Data deduplication appliances from FalconStor, NetApp, and Spectra Logic provide excellent data reduction for production storage, disk-based backups, and virtual tape

Using the NetApp System Manager, it is an easy process to define a deduplication policy for each disk share on the appliance.

During my tests, I stored multiple daily backup sets to a NetApp CIFS volume from each server. Regardless of how or when the deduplication engine analyzed the stored backup files, I never got better than about 8% data reduction on the volume. Exchange message stores fared better, showing on average a reduction of 12% in disk usage.

I asked NetApp for a possible reason for this and was told the deduplication engine works on 4KB blocks. It seems the Backup Exec family of software inserts metadata into the backup files, messing up the alignment of the 4KB boundaries and making it much harder for NetApp to locate duplicate byte segments. Symantec has made a change in its Enterprise Vault 8.0 to block align with the NetApp engine, so not all Symantec products suffer from this misalignment. Backup software from some other vendors, including CommVault and VMware, keep the 4KB block boundaries in tact.

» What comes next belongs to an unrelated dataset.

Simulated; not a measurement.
{"formula": "TeCl4", "space_group": "C2/c", "property": "relaxed structure and ground state", "method": {"name": "vdW-DF3-opt2", "program": "VASP 6.6.1", "in_general": "The crystal is relaxed with density functional theory in VASP, a plane-wave PAW code, using vdW-DF3-opt2, a nonlocal van der Waals functional, with spin. DFT starts from a learned potential's guess (PET-MAD or PET-OMat) where that lies near the starting structure, and from the starting structure too where the guess goes far. A few collinear magnetic orders are tried wherever a moment survives, and the relaxation keeps the starting symmetry unless such an order lowers it. All this is at 0 K, for perfectly ordered crystals, without zero-point energy, spin–orbit coupling or a Hubbard U. VASP gives the energies, forces and stresses, and our own optimiser moves the atoms and the cell, with the stress corrected for the finite cutoff."}, "structure": {"cell": {"a": 16.673, "b": 10.4, "c": 14.884, "beta": 116.77}, "sites": [["Te", "8f", 0.0011, 0.2306, 0.3935], ["Te", "8f", 0.1441, 0.4767, 0.8213], ["Cl", "8f", 0.0006, 0.491, 0.8801], ["Cl", "8f", -0.0003, 0.0034, 0.3765], ["Cl", "8f", 0.1151, 0.2426, 0.0569], ["Cl", "8f", 0.1205, 0.2397, 0.5586], ["Cl", "8f", 0.1335, 0.2453, 0.317], ["Cl", "8f", 0.1325, 0.2485, 0.8126], ["Cl", "8f", 0.2486, 0.4918, 0.7541], ["Cl", "8f", 0.25, 0.4843, 0.994]], "relaxed_in": "vdW-DF3-opt2", "starting_structure": "a measured one from the Crystallography Open Database", "before_relaxation": {"space_group": "C2/c", "cell": {"a": 17.076, "b": 10.404, "c": 15.252, "beta": 116.82}, "sites": [["Te", "8f", 0.0026, 0.233, 0.3911], ["Te", "8f", 0.1421, 0.4726, 0.819], ["Cl", "8f", 0.0004, 0.4872, 0.8784], ["Cl", "8f", 0.0009, 0.0115, 0.3774], ["Cl", "8f", 0.1064, 0.2408, 0.0585], ["Cl", "8f", 0.1166, 0.2384, 0.5472], ["Cl", "8f", 0.1334, 0.2482, 0.3156], ["Cl", "8f", 0.1339, 0.2503, 0.8107], ["Cl", "8f", 0.2426, 0.4855, 0.7566], ["Cl", "8f", 0.2451, 0.4745, 0.9826]]}}, "values": {"volume_Å3_per_atom": 28.81, "density_g_per_cm3": 3.11, "formation_energy_eV_per_atom": -0.78, "band_gap_eV": 2.85, "least_direct_gap_eV": 2.9, "magnetic_order": "none"}, "measured": ["Measured at an unlisted temperature: a = 17.076 Å, b = 10.404 Å, c = 15.252 Å and β = 116.82° (Buss and Krebs, Inorganic Chemistry 10, 2795, 1971; COD 4344202). The relaxed volume is 4.7% smaller. In the measured cell, the relaxed fractional coordinates put every atom within 0.19 Å of its measured place. One Te atom's 3 nearest Cl in the measured crystal lie at a mean of 2.31 Å, and in the relaxed one the same atoms lie at a mean of 2.37 Å. Either the calculation or the measurement may be at fault, since published coordinates are often much less sure than the cell."], "notes_on_the_results": {"notes": ["Relaxed TeCl₄: space group C2/c, 40 atoms in the primitive cell, 28.81 Å³ per atom, 3.11 g/cm³", "Neighbours: Te1 and Te2 have 6 Cl (3 at 2.37 to 2.38 and 3 at 2.88 to 2.92 Å) [TeCl₃ trigonal pyramid]. Cl1 and Cl5 have 3 Te at 2.88 to 2.92 Å. Cl2, Cl3, Cl4, Cl6, Cl7 and Cl8 have 1 Te at 2.37 to 2.38 Å.", "The strongest bonds, judged by their lengths, form separate Te₄Cl₁₆ groups, and the shortest contact between those is Cl–Cl at 3.57 Å.", "Formation energy: −0.780 eV per atom, from trigonal Te (space group P3_121) and Cl₂ molecules.", "Magnetism: no moments survive from a start with parallel spins.", "Band gap (vdW-DF3-opt2): 2.85 eV, indirect, from a point near k = (0.79, 0.04, −0.6) to a point near k = (0, 0.4, 0). The least direct gap is 2.90 eV, at a point near k = (0.02, 0.51, 0.01). Here k is in the reciprocal axes of the conventional cell."]}, "run_times": {"this_calculation": ["The learned potential PET-MAD, first guess at the structure, which DFT may not use (40 atoms): 17 s on 4 vCPUs (AMD EPYC).", "VASP, vdW-DF3-opt2 single point (40 atoms, 9 k-points, spin-polarised, light settings): 4.3 min on 32 vCPUs (AMD EPYC).", "The learned potential PET-OMat, finite-difference Hessian to precondition DFT's relaxation, 2 runs (40 atoms): 18 to 19 s each on 4 vCPUs (AMD EPYC).", "VASP, vdW-DF3-opt2 relaxation, 2 runs (40 atoms): 9.6 min (18 k-points, 3 steps) and 29 min (9 k-points, 7 steps) on 32 vCPUs (AMD EPYC).", "VASP, vdW-DF3-opt2 single point with band energies (40 atoms, 15 k-points, bands at 121 k-points): 16 min on 32 vCPUs (Intel Xeon).", "Together these used 31 vCPU-hours."]}}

Admins can define a deduplication policy on a per-volume basis. The deduplication policy engine doesn't provide an overwhelming number of options, but it gets the job done. IT can define a policy to run dedupes manually on demand, or automatically when a specific amount of new data lands on the volume, or based on time of day or day of week. I was able to create a daily dedupe policy for a volume that started at 9 a.m. and stopped at 10 p.m. and ran every hour. Apart from the most extreme cases, this is overkill, but it is available if needed and it worked flawlessly.

IT has two options for managing the FAS2040: Web browser and the stand-alone management console, the NetApp System Manager. While the browser-based management portal was straightforward, I found System Manager much more user-friendly and intuitive, even more so than FalconStor's UI. Both storage controllers were represented in the management utility with each major function broken into separate grouped tasks, making it very easy to locate specific items.

As with FalconStor and Spectra Logic, there isn't a fancy reporting engine. There are, however, useful graphs and data points, such as volume details and space saved, scattered throughout System Manager. NetApp did a good job of organizing System Manager so that the amount of information presented in it is applicable and useful, without going overboard and inundating you with too much data.

I was really impressed with the FAS2040 from NetApp, both in terms of hardware options and manageability. I found the appliance very easy to integrate into my network and very easy to use. Deduplication was easy to manage, and files and folders that typically reside on a file system deduped with great success. My only complaint is with the poor results when deduping Backup Exec backup sets. Of course, no matter which deduplication solution you choose, you'll want to make sure that it works with your backup software.

On this particular iSCSI volume, I was able to achieve 92% disk space savings due to the highly redundant nature of the file data.

Spectra Logic nTier v80 and nTier vX The nTier family of deduplication appliances from Spectra Logic has a slightly different focus than FalconStor and NetApp. Their target market is IT shops that still primarily use tape and tape libraries for backup. The nTier line of appliances are VTL chassis that look like tape drives to the outside world and allow for the easy addition of deduplication during the backup process. The appliances are highly scalable and modular, allowing for in-place upgrades and a long life span. Making use of FalconStor's deduplication engine, the Spectra Logic appliance does a very good job of reducing the overall size of data backup.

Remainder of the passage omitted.